MLX Studio — the only app that natively supports JANG models with reasoning

Mistral Small 4 (119B-A6B) — JANG_6M (6.04-bit) — Reasoning + VLM

JANG — Jang Adaptive N-bit Grading | The GGUF Equivalent for MLX

JANG is fully open-source. Quantization engine and full commit history: github.com/jjang-ai/jangq. Created by Jinho Jang.

Supported apps: MLX Studio (full native support) and oMLX (PR #364). LM Studio, Ollama, and Inferencer do not yet support JANG.

Why JANG models?

Tools like mlx-lm, oMLX (oQ), and others can quantize models — but shipping a tool is the easy part.

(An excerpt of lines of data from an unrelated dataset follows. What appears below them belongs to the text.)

DFT results

NaCl-type stannous selenide, iron replacing tin, 1 in 16; r2SCAN+rVV10 (remark: doubtful: the cells may differ in a second way, such as a distortion that only some of them made, so their differences needn't come from the stated change); energy of substitution 1.19 eV
TaTiCu3Ga [Amm2]; r²SCAN; calculated density 9.600 g/cc; ⟨dNN⟩ 2.671 Å; average distance d_avg from Ti to the 12 nearest atoms 2.705 Å; average distance d_avg from Ta to the 12 nearest atoms 2.716 Å
BaIrP [#64], (001) surface plane, 11.5 Å film; r²SCAN; ⟨dNN⟩ 2.576 Å; film thickness t from the outermost nuclear positions 10.20 Å; shortest nearest-neighbor distance 2.156 Å
scheelite-type ScVO4 [I41/a], Re substituting for V, 1 in 8; PBEsol (remark: doubtful: the moment doesn't fit the electron count, so bands are partly filled on this k-mesh); total spin moment per cell 0.782 μB; largest on-site spin moment 0.263 μB
RhPt2Ga2 [#164], (11-20) surface plane, 8.2 Å film; PBEsol; average DOS within approximately ±0.2 eV of the Fermi level 0.508 states/eV per atom
Y2Sc4Sn3O2 [#139]; PBEsol; bulk elastic modulus 90 GPa
Zr6C5 [#12], neutral boron in an interstitial position, 33-atom cell, C-rich; PBEsol; E_f -0.02 eV
β-TaNO [#14], (110) surface plane, 7.0 Å film; HSE06; surface energy 1.76 J/m^2
Li3Tl12SF14 [#1]; LMBJ; largest on-site spin moment 0.425 μB
W5Ir4Ni [#123], (110) surface plane, 5.8 Å film; r²SCAN; ⟨dNN⟩ 2.662 Å; film thickness t from the outermost nuclear positions 3.851 Å; shortest nearest-neighbor distance 2.508 Å
Pd2Au3Sn2 [#12]; PBEsol; lattice parameter a 9.226 Å; lattice parameter b 3.499 Å; lattice parameter c 7.724 Å; calculated density 13.88 g/cc; ⟨dNN⟩ 2.752 Å; interaxial angle β in the conventional cell 92.46 °
Sr4NiO6 [#167], selenium replacing oxygen, 8.33% Se; r²SCAN (remark: doubtful: the moment doesn't fit the electron count, so bands are partly filled on this k-mesh); total spin moment per cell 0.667 μB; largest on-site spin moment 0.406 μB
ordered Sr0.5Ca0.5Sn3 [#166], (0001) surface plane, 10.9 Å film; r²SCAN; surface energy 0.36 J/m^2
Ag4CuIn [#123], (110) surface plane, 8.4 Å film; HSE06; computed bandgap energy 0.00 eV
chalcopyrite zinc tin diarsenide, lead replacing zinc, 1 in 8; r²SCAN (remark: doubtful); energy of substitution 2.02 eV
ordered Cu2Zn0.5Hg0.5GeSe3Te [#38]; BEEF-vdW; computed bandgap energy 0.00 eV
AuCd-type MoPt, (110) surface plane, 7.0 Å film; rMS-RPBEl (remark: doubtful: it includes the strain energy of another functional's geometry); surface energy 2.95 J/m^2
La3Pd2Ag [#167], (11-20) surface plane, 3.8 Å film; PBEsol; computed bandgap energy 0.00 eV
BaMoF6 [#166], (11-20) surface plane, 3.7 Å film; r2SCAN+D3(BJ)-ATM; electron affinity (EA) 4.63 eV
Pd8AgZn2 [C2/m], neutral Pd vacancy (site 2 of 4), 33-atom cell; PBEsol; average DOS within approximately ±0.4 eV of the Fermi level 0.839 states/eV per atom
ordered In0.125Al0.875N [#8], neutral missing aluminum atom (site 3 of 5), 32-atom cell; r²SCAN; average outward breathing displacement of the defect's nearest neighbours 0.241 Å; maximum atomic displacement in the host lattice 0.279 Å
TaW3S4Se4 [#6], bismuth replacing tungsten (site 3 of 3), 1 in 6; r2SCAN+rVV10; average DOS within approximately ±0.4 eV of the Fermi level 0.382 states/eV per atom
LaHg2 [#191], (11-20) surface plane, 10.0 Å film; PET-OMAD-S (machine-learned potential); surface energy 0.83 J/m^2
HfCuSi2 [P4/nmm], (100) surface, 9.1 Å film; PBEsol; average DOS within approximately ±0.2 eV of the Fermi level 0.506 states/eV per atom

Simulation summary

| Formula | Symmetry | Theory | Result |
|---|---|---|---|
| tetragonal Ta4MoFe | P4/mmm | r2SCAN with spin-orbit coupling, self-consistent | self-consistent anisotropy constant K in r2SCAN 1.65 MJ/m³; self-consistent anisotropy energy per magnetic atom in r2SCAN 1.007 meV |
| hexagonal V12Al3C8 | P6_3/mcm | DFT-r2SCAN | bulk modulus 212 GPa |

compound	space group	functional	formation enthalpy [eV/atom]
CHfSbZr	P63mc	HSE06	-0.90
Within r²SCAN+rVV10, YGeTe3 in P21/m is found to have a calculated band gap of 0.00 eV. Within r²SCAN+U, BaCoO2 in P3_121 is found to have a calculated band gap of 1.91 eV. Within DFT-HSE06, As4CdIn4Se in Cm is found to have a calculated band gap of 0.51 eV. chalcopyrite LiInTe2 in I-42d was studied in DD-r²SCANH with spin-orbit coupling, where its excess of the least direct gap over the band gap by DD-r2SCANH equals 0.00 eV. AgInTe4Zn2 in I-42m was studied in HSEsol, where its net magnetic moment equals 0.00 μB per atom. The (10-17) surface of Na2Pb3Br8 in R-3m was studied in r²SCAN+rVV10, where its surface energy equals 0.24 J/m². Within DFT-r2SCAN, Ni5Pt2 in C2/m is found to have a formation energy of -0.08 eV per atom. Experimentally, TeZn (P63mc) has a band gap of 2.3 eV (nanostructure, micro-photoluminescence of single nanowires at room temperature). wurtzite TeZn was studied in DD-r²SCANH with spin-orbit coupling, where its calculated band gap equals 2.34 eV. The (130) surface plane of BHf4N2 in Cmcm was studied in RPBE, where its adsorption energy of H by RPBE equals -1.25 eV. Within r²SCAN+rVV10, NTaTi in P3m1 is found to have a density of 10.58 g/cm³, an energy above competing phases of 45 meV/atom, a cohesive energy of 7.30 eV/atom and a states at Fermi level of 0.25 per eV per atom. The (30-31) surface plane of CoTc3 in P6_3/mmc was studied in DFT-r2SCAN, where its work function equals 4.82 eV. Within DFT-r2SCAN, CMg2Sc2 in P-3m1 is found to have a mean surface energy of the equilibrium shape of 0.97 J/m², a share of the equilibrium shape on its main form of face of 32 %, a flatness of the equilibrium shape of 1.2, an elongation of the equilibrium shape of 1, a sphericity of the equilibrium shape of 0.90 and a formation energy of a 5 nm particle of -0.195 eV per atom.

Computed values

Task: estimate the MEAM (force field) result for CoFe<sub>2</sub>Mn (P4mm).
Answer: elastic modulus C<sub>44</sub> 112.4 GPa, isotropic Poisson ratio (VRH) 0.338, polycrystalline longitudinal elastic wave velocity v<sub>l</sub> 5.724 km s⁻¹, polycrystalline shear wave velocity 2.830 km s⁻¹ and θ<sub>D</sub>^el 417.3 K

Q: What does PET-OMat-S (machine-learned potential) give for a free-standing 2D crystal of HfTaTe<sub>4</sub> (P2/m) (number of layers: 1) (remark: doubtful: it includes the strain energy of another functional's geometry)?
A: The formation energy from the elements is -0.57 eV per atom.

Task: estimate the WC+SOC result for the (111) surface of Ru (Fm-3m) (6.5 Å slab).
Answer: density of states N(E) averaged over approximately E<sub>F</sub> ± 0.2 eV 0.957 states/eV per atom

Task: estimate the DFT-LDA result for a (110) film of TiAl (about 8 Å thick ({100} on the underlying cubic axes), with Hg for the outermost Al).
Answer: magnetic moment per atom 0.00 μB per atom

Task: estimate the HSE06@PBE result for the (010) surface of Ta2O5 (Cmmm) (6.6 Å film).
Answer: ionization potential 6.85 eV

Task: estimate the DFT (PBEsol) result for the (11-20) surface of CoAlO3 (R-3) (4.8 Å film).
Answer: ionization potential 5.95 eV

Task: estimate the DFT (PBEsol) result for the (010) surface of As<sub>2</sub>Ga<sub>3</sub>P (Imm2) (17.8 Å slab).
Answer: EA 4.16 eV

Task: estimate the RPBE result for the (100) surface of Ge<sub>2</sub>Si (Pmn2<sub>1</sub>) (7.8 Å layer with hydrogen surface passivation).
Answer: EA 3.21 eV

Q: What does rigid-ion Morse (force field) give for Ge<sub>2</sub>O<sub>6</sub>Sn (C2)?
A: The θ<sub>D</sub>^el is 234.9 K.

Q: What does r²SCAN+D3(BJ) give for the (100) surface of ordered Na<sub>0.5</sub>Li<sub>0.5</sub>C (Imm2) (8.1 Å slab) (remark: doubtful: it includes the strain energy of another functional's geometry)?
A: The specific surface energy is 0.41 J/m2.

Q: What does DFT (PBE) give for the (100) surface of O<sub>3</sub>SnZn (C2/m) (18.9 Å slab)?
A: The ionization potential is 6.09 eV.

Q: What does DFT (PBEsol) give for NbSi<sub>4</sub>W (C2/m)?
A: The density of states N(E) averaged over approximately E<sub>F</sub> ± 0.2 eV is 0.265 states/eV per atom.

Q: What does DFT (PBE) give for the (11-20) surface of ordered Sn<sub>0.25</sub>Si<sub>0.75</sub> (P3m1) (8.1 Å layer with hydrogen surface passivation)?
A: The distance between the slab's top and bottom atomic planes, not counting H is 6.372 Å and the smallest separation between two non-hydrogen atoms is 2.373 Å.

Task: estimate the DFT-LDA result for CoCu (R-3m).
Answer: density of states N(E) averaged over approximately E<sub>F</sub> ± 0.2 eV 1.116 states/eV per atom, average Fermi velocity 3.096 10⁵ m/s, spin polarisation near the Fermi level -61.51 % and maximum local spin moment 1.389 μ_B

Task: estimate the r2SCAN meta-GGA result for a Nb<sub>W</sub> center in a sheet of Cl<sub>2</sub>Cu<sub>2</sub>P<sub>2</sub>W (1/4 substitution) (remark: doubtful).
Answer: ionization potential 4.62 eV

Q: What does PBE+D3(BJ) give for the (100) surface of ordered In<sub>0.4</sub>Ga<sub>0.6</sub>P<sub>0.2</sub>As<sub>0.8</sub> (I-4m2) (8.2 Å slab)?
A: The computed band gap is 1.01 eV.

JANG models come from hundreds of hours of per-architecture testing: finding which layers break at which bit depths, which MoE routing survives quantization, which models need bfloat16 to avoid NaN. We don't just quantize — we convert, verify, benchmark, and publish every model with tested scores. No other project in the MLX ecosystem publishes pre-tested quantized models at this scale.

Speed Comparison

Model	Size	Gen tok/s	Prefill tok/s	RAM	Fits On
JANG_6M (this model)	84 GB	74	160	95 GB	128+ GB Macs
JANG_2L	30 GB	82	216	40 GB	48 GB Macs
JANG_4M	57 GB	80	202	68 GB	96+ GB Macs
JANG_6M	84 GB	74	160	95 GB	128+ GB Macs
MLX Community 4-bit	63 GB	84	43	68 GB	96+ GB Macs

5x faster prefill than MLX Community (216 vs 43 tok/s). JANG_2L runs on 48 GB Macs at half the size.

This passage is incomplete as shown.